● **TASK BRIEF**
Go through the entries below and copy every line that holds the word "median".

(Collected data)
=-=-=-=-=
Calculated properties

According to vdW-DF-C09, Hf2VS3Se3 in P3m1 (on the lattice of Hf2SnS3Se3) has a net magnetic moment μ of 0.12 μB/atom.

According to PBEsol+SOC, Ti$_2$Ru in P$\bar{3}$m1, no. 164 has a net magnetic moment μ of 0.29 μB/atom.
{"formula": "TiAl3-type Pd3In", "sg": "I4/mmm", "xc": "DFT (r2SCAN)", "lattice constant a [Å]": 4.124, "lattice constant c [Å]": 7.521, "density [g/cm³]": 11.27, "mean distance to the nearest neighbour [Å]": 2.790, "shortest distance from Pd to its first shell of neighbours [Å]": 2.790, "longest distance from Pd to its first shell of neighbours [Å]": 2.916, "experimental value": "a = 4.1, c = 7.476 Å"}
{"formula": "In6P3As2Sb", "sg": "P-4m2, tetragonal", "xc": "DFT (r2SCAN)", "lattice constant a [Å]": 4.302, "lattice constant c [Å]": 18.22, "density [g/cm³]": 5.187, "mean distance to the nearest neighbour [Å]": 2.610}
{"formula": "Ni2CuAl", "sg": "I4/mmm", "case": "-1% biaxial strain in the (001) plane", "xc": "DFT (r2SCAN)", "lattice constant a [Å]": 3.696, "lattice constant c [Å]": 6.554, "density [g/cm³]": 7.711, "mean distance to the nearest neighbour [Å]": 2.470, "shortest distance from Al to its first shell of neighbours [Å]": 2.470, "longest distance from Al to its first shell of neighbours [Å]": 2.614}
{"formula": "Sn2Nb", "sg": "I4/mcm, tetragonal", "xc": "DFT (r2SCAN)", "lattice constant a [Å]": 6.954, "lattice constant c [Å]": 5.575, "density [g/cm³]": 8.138, "mean distance to the nearest neighbour [Å]": 2.903, "experimental value": "Sn2Nb (Fddd): density = 8.08 g/cm³"}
Crystal  Space group  Case  Functional  Remark  Result
CoMoTiHf  P4mm  -  DFT-LDA  doubtful  largest spin moment on one atom 0.000 μB
AlTlPo2  I4/mcm  (001) biaxial strain, ε = +3%  GGA-PBEsol  -  volume 32.9 Å³/atom
W2V5  R-3m  -  r²SCAN+SOC  -  density of states within about 0.2 eV of the Fermi level 1.210 states/eV per atom
Bi2Ga2Au5Co  P3m1  -  GGA-PBEsol  -  lattice constant a 4.341 Å; lattice constant c 12.57 Å; density 12.96 g/cm³; mean distance to the nearest neighbour 2.649 Å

First-principles data

## Cs interstitial in carbon-doped oxide (SiCOH) with CH3:Si = 2:3, q = +1, average of the lowest-energy sites of the cells
DFT-r2SCAN results
remark: the glass is a bond-switching model
Q$_B$(Cs): 0.92 e
total magnetic moment: 0 μB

DFT results

Q: What does r²SCAN give for FeBi₃Sr₂O₁₂ (P3̄1m)?
A: The E_hull (compound itself excluded from the hull) is 46 meV atom⁻¹.

Q: What does r2SCAN+rVV10 give for LiInO₂ (lithium indium oxide) (R3̄m)?
A: The E_hull (compound itself excluded from the hull) is 18 meV atom⁻¹.

Q: What does r2SCAN+rVV10 give for BiAl₂As (I4̄2d) (remark: with spin-orbit coupling)?
A: The E_hull (compound itself excluded from the hull) is 64 meV atom⁻¹.

Q: What does r²SCAN give for Ga₁₆Co₇Sc (C2/m)?
A: The E_hull (compound itself excluded from the hull) is 97 meV atom⁻¹ and the N(E_F) is 0.31 per eV per atom.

DFT results

- WReSe₃S, two-dimensional crystal: optB88-vdW (remark: doubtful) E_vac − EF 4.21 eV
- CaZr5N6 (space group C2/m), (010) surface, 9.7 Å film: DFT-r2SCAN E_vac − EF 2.65 eV
- tetragonal TiCoAgAl (space group #99), (110) surface plane, thickness t = 16.1 Å: DFT-r2SCAN E_vac − EF 4.21 eV
- rhombohedral Mg₄PdZn₂ (space group #166), (0001) surface plane, thickness t = 7.2 Å: HISS (remark: doubtful) E_vac − EF 3.46 eV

Simulation summary

We ran r²SCAN+rVV10 on orthorhombic indium bismuthide (space group Immm, #71) and found that its mean Bader basin volume (In) is 25.5 Å³ and its mean Bader basin volume (Bi) is 33.1 Å³.
We ran DFT-r2SCAN on NASICON-type CuTi₂(PO₄)₃ and found that its field gradient Vzz (Cu) is 3.47 ×10²¹ V/m², its field gradient's asymmetry (Cu) is 0.00, its quadrupole coupling size (Cu) is 18.5 MHz, its highest NQR line (Cu) is 9.24 MHz, its field gradient Vzz (Ti) is 0.102 ×10²¹ V/m² and its field gradient's asymmetry (Ti) is 0.00.
When cubic VFeRhGa (space group F4̄3m, #216) is calculated with DFT-r2SCAN, the elastic constant (C11) is 253 GPa, the elastic constant (C12) is 168 GPa and the elastic constant (C44) is 114 GPa.
We ran DFT-r2SCAN on triclinic CsRe(H₃PO₄)(HPO₄)₂ (space group P1̄, #2) and found that its quadrupole coupling size (Re) is 1240 MHz and its highest NQR line (Re) is 371 MHz.
When monoclinic RhAu₂Zn₈ (space group C2/m, #12) is calculated with DFT-r2SCAN, the nearest neighbours (Zn–Zn) is 2.54 Å, the nearest neighbours (Rh–Zn) is 2.55 Å and the nearest neighbours (Au–Zn) is 2.66 Å.
We ran DFT-HSE06 on orthorhombic Ca₂FeN₂ (space group Pnma, #62) and found that its calculated band gap is 1.65 eV.
When Na2TmYTe4 (space group P2/m) is calculated with r²SCAN+rVV10 shifted to the HSE06 gap, the refractive index at long wavelengths is 2.60, the electronic permittivity is 6.77, the refractive index at 589 nm is 2.91, the birefringence at long wavelengths is 0.166, the birefringence at 589 nm is 0.297 and the onset of direct absorption at 1 per μm is 2.90 eV.
We ran r²SCAN+U+rVV10 on monoclinic C₂H₇Cl₂MnNO₂ (space group C2/c, #15) and found that its field gradient Vzz (N) is 0.86 ×10²¹ V/m², its field gradient's asymmetry (N) is 0.88, its quadrupole coupling size (N) is 0.424 MHz, its highest NQR line (N) is 0.411 MHz, its field gradient Vzz (Mn) is -3.97 ×10²¹ V/m² and its field gradient's asymmetry (Mn) is 0.84.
DFT results

According to PBEsol, the band of the torsion of SiH2 bonded to Si (mixed with the motion of the slab's own bonds; the lower in wavenumber of 2 such; one mode per cell) at the reacting site after the step Si2H6(g) → Si2H5* + H* (at the two atoms of one dimer (bare Si and bare Ge)) on clean (2 × 1) Si(001) surface (2.4 nm² per periodic cell) (remark: the product may have lower forms; less sure, as it couples to atoms that were held) has a harmonic wavenumber of 311 cm-1.
At the r2SCAN+rVV10 level, the band of the Si-H stretch of SiH3 bonded to O (2 modes per cell) at the reacting site after the step Hf-O-H* + SiH3(NiPr2) → Hf-O-SiH3* + HNiPr2 (earlier: HfCl4 binds at O-H and loses Cl as HCl, then H2O replaces the grafted group's Cl with OH, releasing HCl (three times)) on α-cristobalite SiO2(101) with 4.9 single silanols per nm² (1.6 nm² cell) (remark: such values missed their lab check in r2SCAN+rVV10; the product may have lower forms) shows a harmonic wavenumber (intensity-weighted mean) of 2221 cm-1, an anharmonic wavenumber (Morse estimate) of 2146 cm-1 and a harmonic wavenumber with D in place of H of 1594 cm-1.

r²SCAN gives CaMg14Al [#38] a field gradient Vzz (Ca) of 1.15 ×10²¹ V/m², a field gradient's asymmetry (Ca) of 0.77, a quadrupole coupling size (Ca) of 1.13 MHz, a highest NQR line (Ca) of 0.227 MHz, a field gradient Vzz (Al) of -1.91 ×10²¹ V/m² and a field gradient's asymmetry (Al) of 0.00.

r2SCAN+U predicts that FeGaF5 [#12] has a field gradient Vzz (Fe) of 11.3 ×10²¹ V/m², a field gradient's asymmetry (Fe) of 0.61, a field gradient Vzz (Ga) of 0.98 ×10²¹ V/m², a field gradient's asymmetry (Ga) of 0.65, a quadrupole coupling size (Ga) of 4.06 MHz and a highest NQR line (Ga) of 2.17 MHz.

r2SCAN+rVV10 gives BaSr2BiN [P4/mmm] a field gradient Vzz (N) of -1.82 ×10²¹ V/m², a field gradient's asymmetry (N) of 0.00, a quadrupole coupling size (N) of 0.898 MHz and a highest NQR line (N) of 0.673 MHz.

r2SCAN+rVV10 predicts that C8H6Br2CuN2 [#12] has a field gradient Vzz (Cu) of -8.44 ×10²¹ V/m², a field gradient's asymmetry (Cu) of 0.27, a quadrupole coupling size (Cu) of 44.9 MHz, a highest NQR line (Cu) of 22.7 MHz, a field gradient Vzz (N) of -5.86 ×10²¹ V/m² and a field gradient's asymmetry (N) of 0.38.

r²SCAN predicts that Ca6MgIn3 [P21/m] has a field gradient Vzz (Mg) of 0.98 ×10²¹ V/m², a field gradient's asymmetry (Mg) of 0.13, a quadrupole coupling size (Mg) of 4.73 MHz and a highest NQR line (Mg) of 1.41 MHz.

r²SCAN gives La2Zn7Sn [#115] a field gradient Vzz (La) of 6.37 ×10²¹ V/m², a field gradient's asymmetry (La) of 0.68, a quadrupole coupling size (La) of 31.7 MHz, a highest NQR line (La) of 6.47 MHz, a field gradient Vzz (Sn) of -12.0 ×10²¹ V/m² and a field gradient's asymmetry (Sn) of 0.00.

r2SCAN+rVV10 predicts that BaSr2Bi2 [#164] has a field gradient Vzz (Ba) of 1.89 ×10²¹ V/m², a field gradient's asymmetry (Ba) of 0.00, a quadrupole coupling size (Ba) of 10.8 MHz, a highest NQR line (Ba) of 5.40 MHz, a field gradient Vzz (Sr) of 2.00 ×10²¹ V/m² and a field gradient's asymmetry (Sr) of 0.00.

r²SCAN gives Sc2Ru5AlSi2 [P4/mbm] a field gradient Vzz (Sc) of -2.91 ×10²¹ V/m², a field gradient's asymmetry (Sc) of 0.59, a quadrupole coupling size (Sc) of 15.5 MHz, a highest NQR line (Sc) of 3.20 MHz, a field gradient Vzz (Al) of 0.91 ×10²¹ V/m² and a field gradient's asymmetry (Al) of 0.00.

## BaLuCuS₂Se (space group Cmcm, No. 63)
vdW-DF2 results
reciprocal of the direction-averaged inverse hole effective mass: 0.580 m_e

## SrMg₂Sb₂O₈ (space group P3̄, No. 147)
GGA-PBEsol results
remark: doubtful
reciprocal of the direction-averaged inverse hole effective mass: 6.119 m_e

## Fe5In2Si (space group Fmmm)
HSE results
remark: not the ground state; doubtful: it includes the strain energy of another functional's geometry
formation energy: 0.4 eV per atom

## UOsB4 (space group Cmmm)
GGA-PBEsol results
lattice constant a: 7.284 Å
unit-cell parameter b: 9.358 Å
unit-cell parameter c: 3.499 Å
density: 13.13 g/cm^3
mean nearest-neighbour distance: 1.963 Å

## Ba₂PtNiZn₆ (space group Fm3̄m, No. 225)
r²SCAN results
lattice constant a: 9.604 Å
density: 6.903 g/cm^3
mean nearest-neighbour distance: 2.552 Å

## ordered Mg₀.₂Zn₀.₈O (space group Immm, No. 71), (001) biaxial strain, ε = -1%
MACE-MPA-0+D3(BJ) (machine-learned potential) results
strain-induced change in total energy: 1.973 meV atom⁻¹
mean in-plane stress (negative in compression): -3.227 GPa

## Sr₂HfSnSe₆ (space group P4mm, No. 99)
LDA results
calculated bandgap: 0.0 eV

## Ca3Co2O6 (space group R-3c)
v2-sregTM results
density of states within about 0.4 eV of the Fermi energy: 0.518 states/eV per atom
electron spin polarization in an energy window around EF: -32.05 %
maximum spin magnetic moment on a single atom: 2.769 μ_B
measured: ordered moment = 5.3 μB (for Co, CoII site, long-period incommensurate structure, moments along c, neutron diffraction)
1. CsO6VW [Cc, No. 9], no spin: r2SCAN meta-GGA calculated smallest direct gap 3.01 eV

WTiZr$_2$Hf$_2$N$_6$ (#5)
functional: LAK
remark: doubtful: it includes the strain energy of another functional's geometry
energy of mixing ΔE$_{mix}$ (reference states: HfZrTiN$_3$ and HfZrWN$_3$, both in space group Imm2): -7.096 meV/atom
CrCoAl5 (space group P4/mmm) by DFT (PBEsol) → electronic density of states near the Fermi level (within about 0.4 eV) 0.475 states/eV per atom, spin polarisation in the vicinity of the Fermi level 11.77 %, largest single-site spin moment (m_max) 2.380 Bohr magnetons
Ti5Pd3 (space group P4/mmm), (110) surface, 8.2 Å film by r2SCAN meta-GGA → specific surface energy 2.0 J/m²
La3NiIn5 (space group P31m), substitutional thallium on the indium site (Tl_In) (9-fold site), 1 in 15 by r2SCAN+SOC → electronic density of states near the Fermi level (within about 0.4 eV) 0.504 states/eV per atom
ZrP2S6 (space group P4_2/m), substitutional lead on the phosphorus site (Pb_P), 1 in 8 by DFT-LDA → total magnetization of the cell 1 Bohr magnetons, largest single-site spin moment (m_max) 0.340 Bohr magnetons
Cs3BiTe3 (space group R3m) by r2SCAN meta-GGA → me* 0.47 mₑ
Ta3ZnC2 (space group P6_3/mmc), substitutional nitrogen on the carbon site (N_C), 1 in 16 by TM → electronic density of states near the Fermi level (within about 0.4 eV) 0.409 states/eV per atom
MgCd2HgSe4 (space group I-42m) by DFT (PBEsol) → C33 62.89 GPa, C44 21.82 GPa, VRH Poisson's ratio 0.366, longitudinal wave velocity of the polycrystalline aggregate 3.515 km s⁻¹, S-wave velocity of the polycrystalline material 1.614 km s⁻¹, Debye characteristic temperature from elastic data 178.6 K
Al4As3P (space group Pm-3m) by rSCAN → ΔHf -0.3 eV per atom
Hf4NiPd7Sn4 (space group P-43m) by r2SCAN meta-GGA → electronic density of states near the Fermi level (within about 0.4 eV) 0.388 states/eV per atom
Hf2SnS4Se2 (space group Cm), neutral hafnium vacancy defect (v_Hf) (site 1 of 2), 27-atom cell, from the pure elements by r2SCAN+D3(BJ) → E_form 8.3 eV
AlInGa2PSb3 (space group Pm) by MACE-MPA-0 (machine-learned potential) → bulk modulus B0 49 GPa
Rh3Pt5 (space group I4/mmm) by N12 → electronic density of states near the Fermi level (within about 0.4 eV) 1.662 states/eV per atom
TiFe3Al2 (space group P4/mmm), neutral Al-on-Ti antisite, 24-atom cell, from the pure elements by SevenNet-0 (machine-learned potential) → E_form 0.3 eV
tetragonal silicon disulfide, substitutional copper on the silicon site (Cu_Si), 1 in 8 by SCAN → total magnetization of the cell 1 Bohr magnetons, largest single-site spin moment (m_max) 0.159 Bohr magnetons
In2Al3GaTe5Se (space group Cm) by PET-OMAD-S+D3(BJ) (machine-learned potential) → ΔHf -0.3 eV per atom
VMnCoSi (space group F-43m) by optPBE-vdW → electronic density of states near the Fermi level (within about 0.2 eV) 0.855 states/eV per atom, ⟨vF⟩ 1.827 10⁵ m/s, spin polarisation in the vicinity of the Fermi level 80.05 %, largest single-site spin moment (m_max) 0.624 Bohr magnetons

DFT results

Task: estimate the vdW-DF2 result for monoclinic La3SrBa2N3O3 [#8].
Answer: energy of mixing ΔE_mix (reference states: BaLaNO and SrLaNO, both in space group R3m) 5.805 meV per atom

Computed values

ordered In0.25Al0.75P0.25As0.75 in P3m1 by HSE → computed minimum direct energy gap 1.842 eV
BrClFH3Pb in Pnma by r2SCAN+rVV10 → computed minimum direct energy gap 2.949 eV
Ge2H6O2S in Cmcm, -1.5% uniaxial strain along [010] by rVV10 → computed minimum direct energy gap 2.708 eV
CaSn2Te3 in P-3m1 by B3LYP → computed minimum direct energy gap 1.600 eV, optical transition energy (median) 3.587 eV
GaNaSb in C2/m, on the lattice of NaGaAs by HSE → computed minimum direct energy gap 0.969 eV
HfO4Si in Cmmm by HSE → computed minimum direct energy gap 3.567 eV, Hill shear modulus 148.2 GPa, Young's modulus (Voigt–Reuss–Hill average) 376.6 GPa, isotropic Poisson ratio (VRH) 0.271, longitudinal sound speed in the polycrystalline material 7.947 km s⁻¹, polycrystalline transverse sound velocity 4.455 km s⁻¹; vs expt.: HfO4Si (I41/amd): Young's modulus = 297 GPa (powder, nanoindentation)
OSr2Te in P4/nmm, at 2 GPa by evGW0@r2SCAN → computed minimum direct energy gap 3.357 eV, optical transition energy (median) 7.287 eV
O10SSeSn2 in C2 by DD-r2SCANH → computed minimum direct energy gap 6.021 eV
Mg3Nb6O11 in P-3m1 by HSE → computed minimum direct energy gap 1.746 eV
ordered KAlSe1.5S0.5 in Pm by GGA-PBEsol → computed minimum direct energy gap 2.906 eV
FeNb2S6 in Cm by DSH → computed minimum direct energy gap 1.990 eV
Li2S2SiTe2Zn in C2 by LDA → computed minimum direct energy gap 1.639 eV
body-centered cubic Ag3O4P by HSE → computed minimum direct energy gap 1.934 eV, optical transition energy (median) 10.61 eV
CuF6Rb in R-3m by ωB97X → computed minimum direct energy gap 7.679 eV
orthorhombic S2Si, +2% uniaxial strain along [001], other dimensions held by HSE06+D3 → computed minimum direct energy gap 4.526 eV, strain energy 4.163 meV atom⁻¹, tension-positive uniaxial stress 2.611 GPa
GaIn3AlN5 in R3m, -1.5% uniaxial strain along [11-20] by optPBE-vdW → computed minimum direct energy gap 0.147 eV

First-principles data

| Formula | Space group | Method | Formation energy [eV per atom] |
|---|---|---|---|
| triclinic O2SbCl2F6 | P-1 | r²SCAN+rVV10 | -1.54 |
| monoclinic U2MnK3Se6 | C2/m | r²SCAN+rVV10 | -1.49 |
| Sr2VWO6 | Fm-3m | r²SCAN+U | -2.86 |
| orthorhombic Au3AgCa | Cmcm | DFT (r2SCAN) | -0.43 |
=-=-=-=-=
● **PROBLEM SOLUTION**
CaSn2Te3 in P-3m1 by B3LYP → computed minimum direct energy gap 1.600 eV, optical transition energy (median) 3.587 eV
OSr2Te in P4/nmm, at 2 GPa by evGW0@r2SCAN → computed minimum direct energy gap 3.357 eV, optical transition energy (median) 7.287 eV
body-centered cubic Ag3O4P by HSE → computed minimum direct energy gap 1.934 eV, optical transition energy (median) 10.61 eV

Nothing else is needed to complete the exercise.